According to the text on drawing a diagram of an XML document's structure, to which program should the output of the xsh script be piped?
EXTRACT TO READ: Begin
Some of you might have experienced it, too. You work with an XML document whose structure is complicated. Constructing XPath queries becomes boring at last, even in an interactive XML processing tool like
XML::XSH2. A diagram would help.
Here is a short xsh script that creates a dot source code. Just pipe its output to dot to get a nice graphical representation of the XML structure!
# xml2dot.xsh
# Author: E. Choroba 2013
open {$ARGV[0]} ;
my $count ;
def processNonRec $type $parent $node {
my $name = $type ;
perl { $name .= $count->{"*$type"}++ } ;
echo :s '"' $parent '"' " -> " '"' $name '"' ;
echo :s '"' $name '" [label="' $type '()"]' ;
}
def processNode $parent $node {
my $label = name($node);
my $name ;
perl { $name = $label."=".$count->{$label}++ } ;
echo :s '"' $parent '"' " -> " '"' $name '"' ;
if $node/self::* {
if (count($node/../*[name()=$label]) > 1) {
my $num = count($node/preceding-sibling::*[name()=$label])
+ ;
$label = concat($label,"[",$num+1,"]") ;
}
} else {
$label = concat("@",$label) ;
}
echo :s '"' $name '" [label="' $label '"]' ;
for ($node/*
| $node/@*
| $node/text()
| $node/comment()
| $node/processing-instruction()) {
if self::* processNode $name (.) ;
if count(.|../@*)=count(../@*) processNode $name (.) ;
if self::text() processNonRec 'text' $name (.) ;
if self::comment() processNonRec 'comment' $name (.) ;
if self::processing-instruction() processNonRec 'pi' $name (.)
+ ;
}
}
echo 'strict digraph' name() '{' ;
echo 'node [shape=box]' ;
processNode "document" /* ;
echo '}' ;
Example usage:
xsh -al xml2dot.xsh data.xml | dot -Tpng > data.png
EXTRACT TO READ: End
DATA: Begin
Computed values

The (010) surface of Cu₂InAlO₄ [C2/m] (film 4.6 angstroms in thickness) was studied in PBE, where its computed direct gap Eg,dir equals 0.403 eV. Within r2SCAN, the (110) surface of HgLi₃ [Fm3̄m] (film 9.2 angstroms in thickness) is found to have an average DOS within approximately ±0.2 eV of the Fermi level of 0.468 states/eV per atom. Within PBEsol, B1 lithium chloride is found to have a unit-cell parameter a of 5.073 angstrom, a density ρ of 2.157 g/cc, an average nearest-neighbor distance of 2.536 angstrom and a closest atom–atom distance of 2.536 angstrom. Measurements on it find a = 5.13 Å (cF8) and a density of 2.068 g/cm³ (rock salt, 295 K, X-ray density). Within r2SCAN, the (112̄0) surface of ZrTiC₂ [R3̄m] (film 6.4 angstroms in thickness) (remark: doubtful: it includes the strain energy of another functional's geometry) is found to have a surface energy σ of 3.33 J/m². zirconium(III) nitride (ZrN) [P6₃/mmc] was studied in PET-OMAD-S (machine-learned potential), where its V/N equals 12.3 Å³/atom. In the lab, ZrN (Fm-3m) shows a volume of 11.99 Å³/atom (diffraction). Within PBE, the (001) surface of C54 TiSi2 [Fddd] (6.4 Å film) is found to have a surface energy σ of 1.91 J/m². A sheet of ZrTi2Se6 was studied in GFN1-xTB (tight binding), where its computed Eg equals 0.00 eV. Within PBEsol, the (100) surface of α-molybdenum digermanide (film 12.6 angstroms in thickness) is found to have an average DOS within approximately ±0.2 eV of the Fermi level of 0.485 states/eV per atom. The (101̄1) surface of PtTe [R3̄m] (film 13.5 angstroms in thickness) was studied in PBEsol, where its average DOS within approximately ±0.2 eV of the Fermi level equals 0.544 states/eV per atom. A neutral Ge-on-Sb antisite defect in Ge₂SbGaTe₅ [P3m1] (cell size N_atoms = 36) was studied in rev-vdW-DF2, where its average outward movement of the atoms coordinating the defect site equals -0.061 angstrom and its maximum atomic displacement in the host lattice equals 0.150 angstrom. The (101̄0) surface of tungsten mononitride (WN) [P6₃/mmc] (film 4.9 angstroms in thickness) was studied in PBE, where its average DOS within approximately ±0.4 eV of the Fermi level equals 0.445 states/eV per atom. The (0001) surface of D019 NbCo₃ (film 6.2 angstroms in thickness) was studied in PBE, where its E_vac − EF equals 4.92 eV. Within PBEsol, the (010) surface of SnSiO₄ [Cmmm] (film 6.4 angstroms in thickness) is found to have a surface energy σ of 1.07 J/m². The (100) surface of CaGa3Si [I4mm] (6.8 Å film) was studied in PBE, where its surface energy σ equals 0.51 J/m². Within revPBE, a neutral Al-on-Ga antisite defect (site 2 of 2) in InGaAlAs₃ [P1] (pure-element reservoirs, 24-atom supercell) (remark: doubtful: it includes the strain energy of another functional's geometry) is found to have an E_f of -0.30 eV. The (110) surface of zinc monoxide (ZnO) [F4̄3m] (film 4.8 angstroms in thickness) was studied in PBEsol+D3, where its electron affinity (EA) equals 3.87 eV. Experimentally, ZnO (P63mc) has an electron affinity of 4.3 eV (n-type). Ca2Pb3Sn2Sb [P-4m2] was studied in PBE, where its E_form equals -0.36 eV atom⁻¹. An isolated sheet of Ge₂Sb₂S₅ [P3̄m1] (2L) was studied in HSE06@PBE, where its computed Eg equals 0.81 eV. Within PBE, the (11-20) surface of In2PAs [P3m1] (8.6 Å film) is found to have an electron affinity (EA) of 4.04 eV. Within HSE06@PBE, GeSi₃ [P3m1] is found to have a computed largest spacing between adjacent energy levels near the Fermi level of 0.724 eV and a computed HOMO-LUMO gap of 0.724 eV. Within HSE06@PBE, MgCdIn₃AlO₈ [R3m] is found to have a computed Eg of 3.17 eV. Within r2SCAN, the (010) surface of silver sesquioxide (Ag₂O₃) [Fdd2] (film 12.9 angstroms in thickness) is found to have an electron affinity (EA) of 6.43 eV. Within SCAN, the (112̄0) surface of Al₂GaP₂As [P3m1] (film 7.8 angstroms in thickness) is found to have an electron affinity (EA) of 4.26 eV. The (010) surface of hafnium(IV) silicate (HfSiO₄) [Cmmm] (film 13.0 angstroms in thickness) was studied in PBEsol, where its electron affinity (EA) equals 5.72 eV.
DATA: End
▶ _RESPONSE TO THIS EXERCISE_
dot